A Perfectly Normal Namespace for the DESY Open Storage Manager

Paper: 409
Session: C (talk)
Speaker: Fuhrmann, Patrick, DESY, Hamburg
Keywords: data management, file systems, hierarchical storage management, mass storage


A Perfectly Normal Namespace for the
DESY Open Storage Manager

Patrick Fuhrmann
DESY Hamburg ZDV

Abstract




Up to the end of '96 the three large active experiments at
DESY produced an amount of 15 TBytes of raw data for that
year. This number is at least doubled by the process of data
reconstruction. In total there are more than 30 TBytes of
all kind of data online available on two different robot
systems. The management of that impressive amount of data
is handled by the Open Storage Manager (OSM), an derivative
of the original Lachmann product. Beside the fixed structure,
which divides the volume space into Stores, Storage Groups
and Storage Levels, the namespace of the userfiles is flat
and doesn't support any kind of hierarchy. A simple and
reliable method of mapping this namespace to an hierachical
one is to store the tapefile identifiers in files of an
ordinary filesystem and to use special tools to do all the
necessary manipulations like remove, listfile and copydata.
Those tools operate on the filesystem names and behave
similar to the corresponding native commands but they
actually handle the files on tape. This scheme worked fine
for at least two years but contained certain drawbacks and
pitfalls. Unexperienced users tend to use the native
filesystem calls on that construct, so we often ended up in
files on tape with no reference in the filesystem or large
datafiles in the filesystem itself which were intended to
reside on tape. Another missing feature was some kind of
quota system with configurable user grouping which extends
the existing unix groups. So the idea was to create
something more convenient for us and the enduser. The new
design should not have any special requirements to the
client. It should be able to distribute the namespace among
the clients of different Unix Platform. The enduser should
be able to assign a small piece of information to the
tapefile. This metadata stays with the tapefile across moves
and renames but is direct accessable and does not reside on
tape. Our way to come along with all those requirements was
to build our own NFS2 service with an upgrade option to NFS3.
This solution gave us the power to perform the filesystem
and OSM actions consistently. The requirement for the clients
are minimized.

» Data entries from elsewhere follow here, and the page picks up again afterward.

{"compound": "amorphous InGaZnO4 with 6.9 OH per nm²", "system": "Cl atom (bonded to Ta, and to Zn of the surface) of intact adsorbed TaCl5, coverage 0.86 per nm²", "method": "r²SCAN ΔSCF on r²SCAN+rVV10 geometries", "remark": "not checked against measurements; one small patch, and a learned potential made the glass; the surface is metastable, as it has a lower form; at best metastable, as a reacted form is lower; a bond of the surface opens", "core-level Cl 2p3/2 binding-energy shift (relative to Cl bonded to Ta in gaseous TaCl5, 2.32 Å from its heavy neighbour) [eV]": -1.84, "initial-state part of the Cl 2p3/2 shift (relative to Cl bonded to Ta in gaseous TaCl5, 2.32 Å from its heavy neighbour) [eV]": -0.85, "final-state (screening) part of the Cl 2p3/2 shift (relative to Cl bonded to Ta in gaseous TaCl5, 2.32 Å from its heavy neighbour) [eV]": -0.99}
{"compound": "monoclinic HfO₂", "system": "B_Hf defect, net magnetization 1 μB (q = 0), 0 μB (q = -1)", "method": "DD-r²SCAN", "remark": "it has rearranged away from the named sites; such values missed their lab check", "vertical emission energy if radiative (electron capture at charge 0) [eV]": 3.74}
{"compound": "amorphous Al2O3 with 7.2 OH per nm²", "system": "MoCl5 adsorbed on a full inhibitor layer of acetylacetone (enol) (bound by Hacac + OH* → C5H7O2* + H2O; 3.6 per nm²), less one molecule per cell,, 1.11 nm² cell", "method": "transition-state theory on optB88-vdW//r²SCAN+rVV10", "remark": "not checked against measurements; a better pose may have been missed; one patch of a glass that a learned potential made; the adsorbed precursor has a lower state, perhaps behind a barrier; the slab has a lower form; with estimated vibrations", "Arrhenius activation energy of molecular desorption (400 °C) [eV]": 0.77, "log10 of the rate constant of molecular desorption in s⁻¹ (250 °C)": 9.0, "log10 of the rate constant of molecular desorption in s⁻¹ (400 °C)": 10.7, "log10 of the rate constant of molecular desorption in s⁻¹ (550 °C)": 11.8}
{"compound": "CuAl2", "space_group": "I4/mcm", "system": "Mo-O pair (Mo on Al's site and interstitial O), θ phase structure, 96-site supercell", "method": "DFT (r2SCAN)", "remark": "not checked against measurements; the interaction reaches far, so further shells and periodic images may matter", "binding energy (of the most stable configuration found, positive if they attract) [eV]": 0.259}
{"compound": "SiO₂ with an amorphous structure", "system": "one CO molecule, at one cell's bottleneck, in a ring of 7 Si and 7 O atoms, centred 2.22 Å from the nearest atom of the undisturbed glass, closest contact O to O 2.55 Å, at the transition state", "method": "r²SCAN+rVV10", "remark": "a learned potential made the glass", "harmonic wavenumber of the guest with the glass held still (highest mode) [cm-1]": 2180, "harmonic wavenumber of the guest with the glass held still (2nd highest mode) [cm-1]": 270, "harmonic wavenumber of the guest with the glass held still (3rd highest mode) [cm-1]": 220, "harmonic wavenumber of the guest with the glass held still (4th highest mode) [cm-1]": 210, "harmonic wavenumber of the guest with the glass held still (5th highest mode) [cm-1]": 180}
{"compound": "the gas-phase dissociative electron attachment e⁻ + SiHMe2Cl → SiHMeCl + CH3⁻", "method": "PBE0-D3(BJ)//ωB97X-D3(BJ)", "remark": "not checked against measurements", "thermochemical threshold energy at 0 K [eV]": 3.86}
{"compound": "gaseous SbH2(NHtBu)", "method": "PBE0-D3(BJ)", "dipole moment [D]": 0.82, "HOMO energy [eV]": -6.63, "calculated HOMO-LUMO gap [eV]": 6.03, "zero-point energy [kJ/mol]": 398.6, "standard entropy at 298 K [J/(mol K)]": 392, "harmonic wavenumber of the strongest infrared band [cm-1]": 1896}
{"compound": "Ru(tmm)(CO) adsorbed on Ru(0001)", "system": "tmm: trimethylenemethane", "method": "rev-vdW-DF2", "net Bader charge on the adsorbate [e]": -0.74, "work function change on adsorption (one adsorbate per 1.02 nm²) [eV]": -0.63, "highest harmonic wavenumber of the adsorbate [cm-1]": 2985}
{"compound": "TiSi", "space_group": "Pnma", "system": "C migration by the interstitial mechanism, in the fastest direction, along [010], under 1 bar each of CH4 and H2, as if the solution stayed dilute and no compound formed", "method": "r²SCAN + harmonic transition-state theory", "remark": "not checked against measurements; reaching this path from the most stable site may cost more", "log10 of the permeability in atoms/(m s) (100 °C)": -28.1, "log10 of the permeability in atoms/(m s) (400 °C)": -3.4, "log10 of the permeability in atoms/(m s) (800 °C)": 8.4}
{"compound": "Co at the Σ11 (113)[1-10] symmetric tilt grain boundary of fcc Ir", "system": "1 solute atom per 0.86 nm²", "method": "DFT (r2SCAN)", "remark": "only its sign was checked against measurements; may not be fully relaxed", "Rice-Wang change in the work of separation per solute atom (negative if embrittling) (solute at its most stable site on either fracture surface) [eV]": -0.24, "change in the work of separation per area (solute at its most stable site on either fracture surface) [J/m²]": -0.04}
{"compound": "B2 YAg", "method": "DFT (r2SCAN)", "lattice constant a [Å]": 3.626, "lab value": "a = 3.619 Å (300 K)"}
{"compound": "gas-phase ion-pair formation e⁻ + MoCl5(NHMe) → MoCl4(NHMe)⁺ + Cl⁻ + e⁻", "method": "r²SCAN-D4//ωB97X-D3(BJ)", "remark": "not checked against measurements", "thermochemical threshold energy at 0 K [eV]": 6.50}
{"compound": "monoclinic As₂Se₃", "space_group": "P2₁/c", "system": "N_Se defect, 4e Wyckoff site, 2 As neighbours, mean distance 2.41 Å", "method": "DD-RSH-CAM", "distance from the N atom to its nearest neighbour, As (charge +1) [Å]": 1.88, "displacement of the N atom from the lattice site (charge +1) [Å]": 1.15, "distance from the N atom to its nearest neighbour, As (charge -1) [Å]": 1.75, "displacement of the N atom from the lattice site (charge -1) [Å]": 0.55}
{"compound": "Pt(001)/wz-Al₀.₆₇Sc₀.₃₃N(0001)/Pt(001) heterostructure under short-circuit conditions", "system": "8-cation-layer monodomain film, zigzag-chain ordering of the minority cation, abrupt interfaces, face-centered cubic platinum strained to match", "method": "r²SCAN+rVV10", "remark": "not checked against measurements", "mean out-of-plane polar cation-anion offset in the bulk [Å]": 0.50}
{"compound": "reaction GaI₂(g) + e⁻ → GaI(g) + I⁻(g)", "method": "ωB97M-V//ωB97X-D3(BJ)", "remark": "not checked against measurements", "thermochemical threshold energy at 0 K [eV]": -2.00}
{"compound": "gas-phase dissociation GaBr3(py)⁻ → GaBr2(py) + Br⁻", "system": "py: pyridine", "method": "ωB97M-V//ωB97X-D3(BJ)", "remark": "not checked against measurements", "dissociation energy at 0 K [eV]": 1.92}
{"compound": "O at an interstitial site in amorphous In-Ga-Zn oxide (In:Ga:Zn = 1:1:4 at. ratio)", "system": "at a site where it rests at charge 0 as a peroxide ion, with O bonded to Zn at 1.94 Å, Zn at 1.94 Å, In at 2.54 Å, and O bonded to In at 2.12 Å, Zn at 2.21 Å", "method": "DFT (r2SCAN)", "remark": "a learned potential made the glass; not checked against measurements, and a related check on crystals missed; one site in one model", "transition level above valence band (0/-2) [eV]": 0.38}
{"compound": "vacancy-compensated Sb-doped Pca2₁ Hf₀.₅Zr₀.₅O₂, Sb on 12.5% of cation sites and vacancies on 3.12% of O sites", "system": "all stresses relaxed to zero, one SQS model Hf₁₄Zr₁₄Sb₄O₆₂, homogeneous (not domain-wall) switching with polar and spacer layers swapped", "method": "DFT-LDA", "remark": "not checked against measurements", "switching barrier [meV per formula unit]": 35.0, "energy of the reversed state relative to the start, with the dopants left in place [meV per formula unit]": 28.6, "spontaneous polarization (half the charge switched along c) [μC/cm²]": 43.6}
{"compound": "MoP", "space_group": "P-6m2", "system": "unsupported 1.11-nm-thick nanosheet with (0001) faces, made, 7 atomic planes thick, phosphorus outermost on each side", "method": "PBEsol on rescaled r²SCAN geometries", "density of states at the Fermi level [states/(eV atom)]": 0.348}
{"compound": "Cu", "space_group": "Fm-3m", "system": "unsupported 4.95-nm-thick nanosheet with (111) faces, made, 24-layer slab", "method": "RPBE on rescaled r²SCAN geometries", "density of states at the Fermi level [states/(eV atom)]": 0.313}
{"compound": "CHCHCH adsorbed on Si-terminated IrSi(011) (axes b < a < c)", "method": "rev-vdW-DF2", "shortest bond from adsorbate C to surface Si [Å]": 1.85, "shortest bond from adsorbate C to surface Ir [Å]": 2.19, "longest C-H bond length within the adsorbate [Å]": 1.10, "longest C-C bond length within the adsorbate [Å]": 1.46}
{"compound": "β-Si₃N₄", "space_group": "P6₃/m", "system": "Na_Si defect, q = -3, defect density 1×10²⁰ cm⁻³, without phonon-carrier scattering", "method": "HSE06 (partly with r²SCAN force constants) + T-matrix and Boltzmann transport", "remark": "the same calculation in r2SCAN missed its lab check on dopants that give free carriers; the defect's scattering is probably a little low; this method makes the pure crystal's conductivity far too high", "mean phonon-defect scattering rate (2 THz) [ns⁻¹]": 4.0, "mean phonon-defect scattering rate (3 THz) [ns⁻¹]": 68, "mean phonon-defect scattering rate (4 THz) [ns⁻¹]": 230, "mean phonon-defect scattering rate (6 THz) [ns⁻¹]": 300, "mean phonon-defect scattering rate (8 THz) [ns⁻¹]": 220, "mean phonon-defect scattering rate (12 THz) [ns⁻¹]": 180}
{"compound": "aqueous [Ni(H2O)6]³⁺", "system": "octahedral, doublet", "method": "ωB97M-V/SMD//B3LYP-D4 with no outer waters", "HOMO energy [eV]": -12.352, "LUMO energy (may be a diffuse state) [eV]": -4.164, "continuum solvation energy [kJ/mol]": -2041.7, "dipole moment (about the center of mass) [D]": 0.01}
{"compound": "gas-phase reaction MoOF4 + SiH3OH → Mo(OSiH3)(OH)F4", "system": "second reactant: a molecular model of a lone silanol, in its smallest model; surface modeled: silica", "method": "ωB97X-D3(BJ)", "H-O distance (broken bond, in the product) [Å]": 4.12, "H-O Mayer bond order (broken bond, in the product)": 0.00, "Mo-O distance (new bond in the product) [Å]": 1.81, "Mo-O Mayer bond order (new bond in the product)": 1.10, "H-O distance (new bond in the product) [Å]": 0.97, "H-O Mayer bond order (new bond in the product)": 0.93}
{"compound": "BaAg₅", "space_group": "P6/mmm", "system": "relaxed using the r2SCAN functional", "method": "r²SCAN+SOC + Boltzmann transport with a constant mean free path", "remark": "the same calculation in r2SCAN missed its lab check; so anisotropic that a polycrystal's value can lie far from the mean", "apparent carrier density from the size of the mean Hall coefficient at 295 K [×10²² cm⁻³]": 2.01, "Hall mobility at 295 K per nm of mean free path [cm²/(V s)]": 2.09}
{"compound": "porous organosilicate glass (SiCOH) with a CH3:Si ratio of 2:3 (Si₂₇C₁₈O₄₅H₅₄ model)", "system": "reaction Si-CH3 + HCl → Si-Cl + CH4 of one molecule with one Si-CH3 bond, at one 1.84 Å bond picked for a low transition state, with the attacked Si bonded to O at 1.61, O at 1.63, O at 1.63 and C at 1.84 Å, and the leaving C to 3 H and 1 Si at angles of 111°, 111° and 112° to the bond", "method": "transition-state theory on r²SCAN+rVV10", "remark": "not checked against measurements; the glass is a bond-switching model; may be several orders of magnitude too high; no tunnelling or back reaction", "log10 of the rate constant in s⁻¹ (once the molecule is beside the bond, 25 °C)": -19.3, "log10 of the rate per bond in s⁻¹ (in equilibrium with the gas at 1 bar, 25 °C)": -19.7}
{"compound": "NiSi", "space_group": "Pnma", "system": "free-standing 0.84 nm thick (001) film, 12 atomic layers, both faces Si-terminated and cut 0.59 Å above the next Ni layer, with 5.9 Cl atoms/nm² adsorbed in an ordered layer on the top face, 300 K, current along [010], by projection on atomic spheres", "method": "DFT (r2SCAN)", "share of the ballistic conductance (layer 12 from the top, Si) [%]": 5.6}
{"compound": "clean, atomically flat CsCl-type NiAl(110) surface", "system": "primitive 2D unit cell of the surface", "method": "PBEsol + Boltzmann transport", "remark": "the same calculation in r2SCAN missed its lab check on pure metals", "diffuseness 1 - p of electron scattering (share of drift momentum lost, 0 if specular)": 0.193, "added resistivity times thickness per surface of a thick film (averaged over current directions) [μΩ cm nm]": 2.66, "added resistivity times thickness per surface of a thick film (current along [001]) [μΩ cm nm]": 2.59, "added resistivity times thickness per surface of a thick film (current along [1-10]) [μΩ cm nm]": 2.74, "diffuseness 1 - p of electron scattering (share of drift momentum lost, 0 if specular) (before relaxation)": 0.175, "added resistivity times thickness per surface of a thick film (if it were fully diffuse) [μΩ cm nm]": 13.77}
{"compound": "anatase polymorph of TiO₂ with 1 N and 1 F incorporated substitutionally at O sites for every 8 formula units", "system": "lowest arrangement found, stress-free, space group Cmm2", "method": "r²SCAN+rVV10", "remark": "not checked against measurements", "mean bond length of Ti [Å]": 1.946, "effective coordination number of Ti": 5.8}
{"compound": "reaction Rh(hfac)(CO)2* + O* → Rh(CO)2* + CF3C(O)2CHC(CF3)O* on Rh(111)", "system": "hfac: hexafluoroacetylacetonate", "method": "RPBE//rev-vdW-DF2", "remark": "the saddle is only one stage's, and another may be higher; DFT didn't follow the whole path", "activation barrier from the separately adsorbed reactants [eV]": 1.28}
{"compound": "rock-salt GaN co-doped with 4.17 at.% Zn and 4.17 at.% Si (cation basis)", "system": "unstressed, disorder represented by a single Ga₄₄Zn₂Si₂N₄₈ quasirandom cell", "method": "HSE06 on r²SCAN+rVV10 geometries", "remark": "the same calculation in r2SCAN+rVV10 missed its lab check", "energy relative to the wurtzite phase [meV per formula unit]": 940.1}
{"compound": "single Li atom on freestanding 1H-MoSe₂ monolayer with one Se vacancy in the top Se layer", "method": "RPBE on r²SCAN+rVV10 geometries", "remark": "not checked against measurements; the top is a crossing of two electronic states", "barrier to pass through the sheet from where it lands (from above) [eV]": 3.76, "barrier to pass through the sheet from where it lands (from below) [eV]": 3.36}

They only need TCP/IP sockets, the ONC RPC's
and NFS2. Due to the poor performance of NFS2 concerning the
transport of large amounts of data we decided to switch off
all kind of real I/O via NFS2 and stay with a special tool
to do the real file I/O. So using the 'cp' command by
mistake, will result in an I/O error to remind the user to
use 'osmcp'. All other filesystem operations are allowed
and reflect the attributes of the tapefile.
Additionally we are using this NFS Filesystem as database
for the administration and distribution of OSM related
applications, which gives us a nice way to administer a
highly distributed system from just one point.
The descibed scheme is in production since November 1996 and
contains all data managed by the Open Storage Manager.
We estimate, that during the first quarter of 1997 nearly all
active data will be handled by the OSM.